I encourage a participatory design process that draws upon the expertise of the client, the architect, the builder, the crafts person, and the artist to create a unique architectural project whose realization is rivaled only by the excitement of the design process that made it possible.

About My Logo Design

Cathedral-cropped

I have been asked many times over the years for the source of inspiration for the design of my mandala shaped logo. The combination of geometric shapes – square within a circle, eight equal sections, four petals of the flower, two halves of the yin/yang – symbolically represent many aspects of my own life experiences.

Growing up in mostly rural north central Pennsylvania, it was common for farmers in the “Pennsylvania Dutch” tradition to place geometric patterns known as “hex signs” on their barns to ward of evil spirits.  Later, in architecture school at Penn State, studies were completed on the utopian planned circular community of San Leucio, Italy.

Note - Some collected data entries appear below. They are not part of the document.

DFT results

According to r2SCAN+rVV10, Te$_6$Zr$_5$ in P$\bar{3}$m1 (at 600 kelvin) has a frequency below which heat is carried in 100 nm grains (50%) of 46 cm-1 and a frequency below which heat is carried in 100 nm grains (90%) of 111 cm-1.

Computed values

r2SCAN run on CaCu2S2 [P-3m1], (10-12) surface, ending in S over Cu finished: offset of occupied surface levels above the VB edge = 0.16 eV, mean in-plane tensile surface stress = 0.3 N/m
r2SCAN run on monoclinic aluminum niobate(100) surface [#12], O-terminated, with Nb beneath finished: offset of occupied surface levels above the VB edge = 0.78 eV, mean in-plane tensile surface stress = -0.1 N/m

Ni3CoGdB [Cmmm], ion: Ni, by: vacancy, directions: 1; a learned potential (on structures that it relaxed and DFT didn't); Ni vacancy migration barrier from a machine-learned potential: 1.41 eV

DFT results

- BaAg2SnS2Se2 (No. 5), +2% (001) biaxial strain, out-of-plane dimension fixed: DFT-PBEsol theoretical minimum vertical band gap 0.493 eV
- Ag3InGa2O6 (No. 12): DFT-PBEsol theoretical electronic band gap 0.48 eV
- GaAl2As2P (I-4m2): DFT-r2SCAN theoretical minimum vertical band gap 1.818 eV
- BaZrWO6 (No. 149): r2SCAN+rVV10 atomic volume 15.7 Å3/atom
- TiCoAl5 (P4/mmm): EAM (force field) (remark: doubtful: it relaxed to a cell whose proportions differ from the given one's by over 8%) lowest Γ-point phonon frequency excluding acoustic modes (imaginary reported as negative) 96.13 cm-1
- RbGaGeBr6 (No. 149), constrained to the RbScGeBr6 lattice: DFT-HSE06 theoretical electronic band gap 2.96 eV
- ZrMoN2 (No. 174): r2SCAN-L atomic volume 11.8 Å3/atom
- lead dioxide (PbO2) (No. 141), -1.5% (100) biaxial strain: DFT-HSE06 theoretical minimum vertical band gap 1.574 eV
- Ru7Rh (No. 42): DFT-r2SCAN atomic volume 13.5 Å3/atom
- zinc silicon nitride (ZnSiN2) (No. 166), ε_[11-20] = +1%, uniaxial: DFT-PBEsol theoretical electronic band gap 2.14 eV
- Co4NiPd3Si4 (No. 121), constrained to the Pt4NiPd3Si4 lattice: DFT-PBEsol mean NN distance 2.327 angstrom, mean first-shell distance at the Co site 2.254 angstrom
- BeZn2STe2 (No. 186), -1.5% (11-20) biaxial strain: PET-OMAD-S (machine-learned potential) E_strain 3.752 meV/atom, average in-plane stress (σxx + σyy)/2 (tensile > 0) -1.753 GPa
- Sc2SbBi (No. 194), pressure: 1 GPa: DFT-PBEsol lowest Γ-point phonon frequency excluding acoustic modes (imaginary reported as negative) 59.34 cm-1
- Hf2C (No. 164): HSEsol theoretical electronic band gap 0.00 eV
- silver zinc tin sulfide (Ag2ZnSnS4) (No. 121), +1% (110) biaxial strain, out-of-plane dimension fixed: PET-OMAD-S (machine-learned potential) (remark: without LO-TO splitting) highest phonon wavenumber at q = 0 (without LO–TO splitting) 320 cm-1
- Sn2CN4 (No. 41): DFT-r2SCAN theoretical electronic band gap 2.13 eV
- Hf2ZnGa3 (No. 166): DFT-PBEsol (remark: without LO-TO splitting) highest phonon wavenumber at q = 0 (without LO–TO splitting) 311 cm-1
- TlHHfF6 (P1): HSE12 atomic volume 19.8 Å3/atom
- AgBrCl (P21/m): r2SCAN+D3(BJ) E_f -0.51 eV/atom
- InAl3AsSb3 (R3m): M06-HF theoretical electronic band gap 4.31 eV
- ZrGa2 (Cmcm): LAK (remark: doubtful: it includes the strain energy of another functional's geometry) E_f -0.45 eV/atom
- CaPdRuSi2 (No. 119): DFT-PBEsol lowest Γ-point phonon frequency excluding acoustic modes (imaginary reported as negative) 163.4 cm-1
- CaYAsS (No. 160): DFT-r2SCAN E_f -2.07 eV/atom
- NbZn2Ag (P4/mmm): DFT (LDA) atomic volume 14.9 Å3/atom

First-principles data

At the DFT (PBE) level, cubic double perovskite Sr₂NiMoO₆ (pressure: 4.5 GPa) shows a maximum local spin moment of 1.570 μB. In experiments on Sr2NiMoO6 (I4/m) at ambient pressure, the ordered moment is 1.88 μB (for Ni, 20 K, neutron powder diffraction).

## bare bixbyite-type In2O3(111), top In atom (originally bonded to 5 O) carrying 1 OCH3 (the surface has 1 H on its O atoms), 1.78 nm² supercell
r2SCAN+rVV10 results
remark: a state may be metastable
In Bader charge: 1.95 e
sum of the Bader charges of the ligands: -0.69 e
outward relaxation of the In atom: 0.15 angstrom
smallest bond length linking the indium atom to the surface: 2.14 angstrom
residual coordination number of the In atom to the surface: 5

## alpha-quartz GeO2, In at the Ge position (In(Ge))
DFT (r2SCAN) results
Bader charge of the In atom in charge state +3: 1.95 e
Bader charge of the In atom in charge state -1: 1.96 e

## normal spinel MgAl2O4, In at the Mg position (In(Mg))
DFT (r2SCAN) results
Bader charge of the In atom in charge state +1: 1.93 e
Bader charge of the In atom in charge state 0: 1.43 e
Bader charge of the In atom in charge state -1: 0.91 e

## monoclinic HfO2, In at the Hf position (In(Hf))
DFT (r2SCAN) results
Bader charge of the In atom in charge state +1: 2.01 e
Bader charge of the In atom in charge state -1: 2.03 e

Formula	Space group	Functional	Theoretical band-gap energy [eV]
PbZnTe2	P3m1	HSE06+D3	0.72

DFT results

CuSe3 (P4/mmm) by PBE+D3(BJ) → enthalpy of formation 0.13 eV atom⁻¹
ZnGaAlO4 (Imma) by MACE-MPA-0+D3(BJ) (machine-learned potential) → enthalpy of formation -2.41 eV atom⁻¹
GaAlS3 (No. 8) by PBEsol → enthalpy of formation -0.84 eV atom⁻¹
Ag2ClI (No. 99) by PBE+D3(BJ) → enthalpy of formation -0.40 eV atom⁻¹
LN-type zinc tin trioxide by PBEsol → enthalpy of formation -1.63 eV atom⁻¹
Mn3VAs3 (No. 12) by PBE → enthalpy of formation -0.23 eV atom⁻¹
ZrAs (zirconium monoarsenide) (No. 216) by WC → enthalpy of formation -0.41 eV atom⁻¹
NaAgNb2O6 (R3) by PBEsol → enthalpy of formation -2.27 eV atom⁻¹
CuSn3 (No. 194) by PBEsol → enthalpy of formation 0.15 eV atom⁻¹
ZrCrN2 (No. 123) by PBEsol (remark: doubtful: it includes the strain energy of another functional's geometry) → enthalpy of formation -1.17 eV atom⁻¹
RhGe (rhodium monogermanide) (No. 221) by PBE → enthalpy of formation -0.29 eV atom⁻¹ [experiment: RhGe (Pnma): formation enthalpy = -110 kJ/mol (by direct synthesis calorimetry)]
β-germanium(IV) nitride (No. 176), input structure in space group P63/m by r2SCAN (remark: doubtful: it includes the strain energy of another functional's geometry) → enthalpy of formation -0.16 eV atom⁻¹ [experiment: Ge3N4 (phase not stated): formation enthalpy = -63 kJ/mol]
Ge2Sc2Se5 (No. 164) by LDA (remark: doubtful: it includes the strain energy of another functional's geometry) → enthalpy of formation -1.01 eV atom⁻¹
Co4GeSi3 (No. 146) by PBEsol → enthalpy of formation -0.61 eV atom⁻¹
Pt3S2Se4 (No. 12), C2/m site ordering, fraction of unlike pairs = 44% by PBE+D3(BJ) → enthalpy of formation -0.40 eV atom⁻¹
CaAgCoAs2 (No. 119) by AM05 (remark: doubtful: it includes the strain energy of another functional's geometry) → enthalpy of formation -0.32 eV atom⁻¹
Ba2Sc2MnO6 (I4/mmm) by PBEsol → enthalpy of formation -2.61 eV atom⁻¹
HoCoB4 (No. 55) by PBE → enthalpy of formation -0.61 eV atom⁻¹
PtFe5 (No. 65) by PBEsol (remark: doubtful: it includes the strain energy of another functional's geometry) → enthalpy of formation -0.05 eV atom⁻¹
TaNiAl (No. 38) by PBE → enthalpy of formation -0.42 eV atom⁻¹
HfSiN2O (No. 9) by LDA (remark: doubtful: it includes the strain energy of another functional's geometry) → enthalpy of formation -2.26 eV atom⁻¹
Ba3WS6 (No. 225) by PBE (remark: doubtful: it includes the strain energy of another functional's geometry) → enthalpy of formation -1.25 eV atom⁻¹
MoCd6 (No. 225) by vdW-DF (remark: doubtful: it includes the strain energy of another functional's geometry) → enthalpy of formation 0.20 eV atom⁻¹
AgLiTcCl6 (No. 146) by rVV10 → enthalpy of formation -1.02 eV atom⁻¹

Simulation summary

crystal	symmetry	case	theory	result
β-beryllium monoxide	-	+2% [110] uniaxial strain, lateral dimensions fixed	DFT-LDA	lowest optical phonon at the zone centre (negative if imaginary) 188.1 cm⁻¹
BaClBr	P4/nmm	-	DFT (PBEsol)	lowest optical phonon at the zone centre (negative if imaginary) 58.58 cm⁻¹; mean lattice thermal conductivity at 300 K 1.948 W/(m K); lattice thermal conductivity across the c axis at 300 K 2.051 W/(m K); lattice thermal conductivity along the c axis at 300 K 1.743 W/(m K); mean lattice thermal conductivity at 300 K with a single isotope of each element 1.956 W/(m K)
Mo2W	No. 2	biaxially strained by -3% in the (010) plane	DFT (PBEsol)	lowest optical phonon at the zone centre (negative if imaginary) 126.8 cm⁻¹
InGa2PAs2	I-4m2	-	DFT (PBEsol)	lowest optical phonon at the zone centre (negative if imaginary) 55.08 cm⁻¹; mean lattice thermal conductivity at 300 K 16.88 W/(m K); lattice thermal conductivity across the c axis at 300 K 18.21 W/(m K); mean lattice thermal conductivity at 300 K with a single isotope of each element 17.00 W/(m K)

After establishing my architectural practice in San Francisco, I shortly thereafter began working with a group of Benedictine monks on the design of a monastery. The beautiful color and geometry of the stained glass rose windows of the Romanesque and Gothic cathedrals were discovered in my research of monastic realms. The rose window cycle was complete after its design became the final class project for my “Architects in the Schools” experience at St. Dominick’s School 5th grade class in San Francisco.

Carl Jung writes:

“The squaring of the circle is one of the many archetypical motifs which form the basic patterns of our dreams and fantasies. But it is distinguished by the fact that it is one of the most important of them from the functional point of view. Indeed, it could even be called the archetype of wholeness … they express the idea of a safe refuge, inner reconciliation and wholeness.”

In the ancient Buddhist world, the mandala form was considered a blueprint for an ideal world. My mandala logo design, with its embedded yin/yang symbol, is my own simple expression and desire for beauty, harmony, and alignment in my work and in my life.